12 Sep 2012, 2.52 pm GMT

European commission clarifies oil index probe

London, 12 September (Argus) — The European Commission confirmed today that its probe into alleged anti-competitive practices in Russian state-controlled Gazprom's long-term agreements to supply gas to central and eastern Europe is not an attack on the principle of oil indexation itself, but rather on the firm's insistence on indexation in countries where it is the dominant supplier.

“We are not saying that oil indexation is illegal per se”, the spokesman for commission vice-president and competition commissioner Joaquin Almunia said. “But if a dominant company decided to maintain oil price indexation without reflecting the evolution of market fundamentals, such behaviour could possibly be abusive, for example if this leads to higher prices while demand for gas actually decreases”, he said.

A day earlier, Almunia told the European Parliament that while market conditions in the past may have justified the use of oil indexation, the competition directorate's analysis was that the development of the spot gas market and the fundamental changes in the global market wrought by the surge in shale gas production meant that those justifications no longer held. Oil indexation “does not respond to the fundamentals of the market,” he said, “to the interplay between supply and demand that should exist in a market and that we want to exist in our internal market.”

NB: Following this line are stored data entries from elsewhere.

* α-cristobalite SiO2(101) with 4.9 single silanols per nm², P atom (in a molecule with no bond to the surface; bonded to 3 O and C) of intact adsorbed BuPO3H2, coverage 0.61 per nm²: PBEsol ΔSCF on r²SCAN+rVV10 geometries (remark: its lab check passed, but had no case like this) phosphorus 2p3/2 ionisation energy referred to the adsorbate-free surface's vacuum level after calibration against a single measured line 138.96 eV
* HfO2/SiO2 on (001) Si0.75Ge0.25 coherently strained to silicon, added P atom (bonded to 1 O at 1.63 Å and 2 Ge at 2.36 Å; 0.3 Å into the Si0.75Ge0.25 from the Si0.75Ge0.25/SiO2 interface at the channel's lower face) at a Si dangling bond (backed by two Ge and one O) with P in place of the Si (charge 0; 0.3 Å into the Si0.75Ge0.25 from the Si0.75Ge0.25/SiO2 interface at the channel's lower face) in a stack: HSE06 ΔSCF (remark: atoms' shifts narrowly missed their lab check; one small model of the interface; the alloy is an ordered stand-in) E_VBM(Si0.75Ge0.25) − E_CL(P 2p3/2), calibrated to one measured line 129.79 eV
* clean C54-TiSi2(001) slab, P atom (bonded to 3 H, and to Ti of the surface) of intact adsorbed PH3, 0.64 nm⁻² coverage: RPBE ΔSCF on r²SCAN+rVV10 geometries (remark: its lab check passed, but had no case like this; the thin slab distorts; the surface is metastable, as it has a lower form; at best metastable, as a reacted form is lower) P 2p3/2 binding energy (referenced to the Fermi level, calibrated to one measured line) 131.05 eV
* Al2O3 on In-terminated InP(001), mean line of the regular P atoms inside the InP in a stack: PBEsol ΔSCF on HSE06 geometries (remark: one small model of the interface) E_VBM(InP) − E_CL(P 2p3/2), calibrated to one measured line 128.21 eV
* fully strained In0.5Ga0.5P on (001) GaAs, mean line of the regular P atoms inside the In0.5Ga0.5P in a stack: r²SCAN ΔSCF on HSE06 geometries (remark: one small model of the interface; the alloy is an ordered stand-in) E_VBM(GaAs) − E_CL(P 2p3/2), calibrated to one measured line 128.30 eV
* fully strained In0.5Ga0.5As on (001) InP, mean line of the regular P atoms inside the InP in a stack: HSE06 ΔSCF (remark: one small model of the interface; the alloy is an ordered stand-in) E_VBM(In0.5Ga0.5As) − E_CL(P 2p3/2), calibrated to one measured line 128.07 eV
* am-Al2O3 with a surface F concentration of 7.2 at./nm², P atom (bonded to 3 H, and to Al of the surface) of intact adsorbed PH3, 0.90 nm⁻² coverage: HSE06 ΔSCF on r²SCAN+rVV10 geometries (remark: its lab check passed, but had no case like this; one small patch, and a learned potential made the glass; the surface is metastable, as it has a lower form) phosphorus 2p3/2 ionisation energy referred to the adsorbate-free surface's vacuum level after calibration against a single measured line 138.46 eV
* InP(100)-(2×2), ending in P dimers with one H each, surface P atom (bonded to P and 2 In; level with the surface's top heavy atom; one of 4 alike): HSE06 ΔSCF on r²SCAN+rVV10 geometries (remark: its lab check passed, but had no case like this) P 2p3/2 ionization potential (IP, relative to vacuum, aligned to one experimental line) 133.46 eV, P 2p3/2 binding energy shift relative to the substrate peak 0.25 eV
* pristine Rh(111), P atom (bonded to 3 H, and to Rh of the surface) of intact adsorbed PH3, 1.01 nm⁻² coverage: RPBE ΔSCF on r²SCAN+rVV10 geometries (remark: its lab check passed, but had no case like this; at best metastable, as a reacted form is lower) P 2p3/2 binding energy (referenced to the Fermi level, calibrated to one measured line) 130.69 eV
* gaseous phosphorus trifluoride (PF3), P atom (bonded to 3 F), isolated gas-phase molecule: RPBE ΔSCF on r²SCAN+rVV10 geometries P 2p3/2 ionization potential (IP, relative to vacuum, aligned to one experimental line) 141.53 eV, P 2p3/2 chemical shift referenced to the phosphorus atom bonded to 3 H in the free PH3 molecule 4.49 eV
* bare Ru(0001), P atom (bonded to 3 H, and to Ru of the surface) of intact adsorbed PH3, coverage 0.99 per nm²: PBEsol ΔSCF on r²SCAN+rVV10 geometries (remark: its lab check passed, but had no case like this; at best metastable, as a reacted form is lower) P 2p3/2 binding energy (referenced to the Fermi level, calibrated to one measured line) 130.55 eV
* gaseous phosphorus pentafluoride (PF5), P atom (bonded to 5 F), isolated gas-phase molecule: r²SCAN ΔSCF on r²SCAN+rVV10 geometries P 2p3/2 ionization potential (IP, relative to vacuum, aligned to one experimental line) 144.50 eV, P 2p3/2 chemical shift referenced to the phosphorus atom bonded to 3 H in the free PH3 molecule 7.46 eV, initial-state contribution to the P 2p3/2 core-level shift relative to P bonded to 3 H in gas-phase PH3 6.84 eV, P 2p3/2 BE shift due to final-state effects, referenced to P with 3 bonded H neighbors in PH3 vapor 0.62 eV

But his spokesman's clarifications narrow Almunia's comments to the specific circumstances of the eight countries in which Gazprom's conduct is under scrutiny — countries in which the Russian firm “is the dominant supplier of upstream gas”, the spokesman noted.

That said, the directorate is taking into account the concessions that have been granted to western European importers in recent years. “Our analysis is that companies have tended to adjust their pricing practices to take into account the fact that, although historically linked, oil markets and gas markets have increasingly moved apart”, the spokesman said.

Gazprom has only ever been willing to link a small proportion of its exports to the wholesale gas markets, and in its most recent round of price negotiations, offered its western European customers a cut in the oil-linked base price, rather than any increase in gas-on-gas pricing. But in recent years, it has appeared to accept a faster price review cycle than the typical three-year interval with at least some of its customers.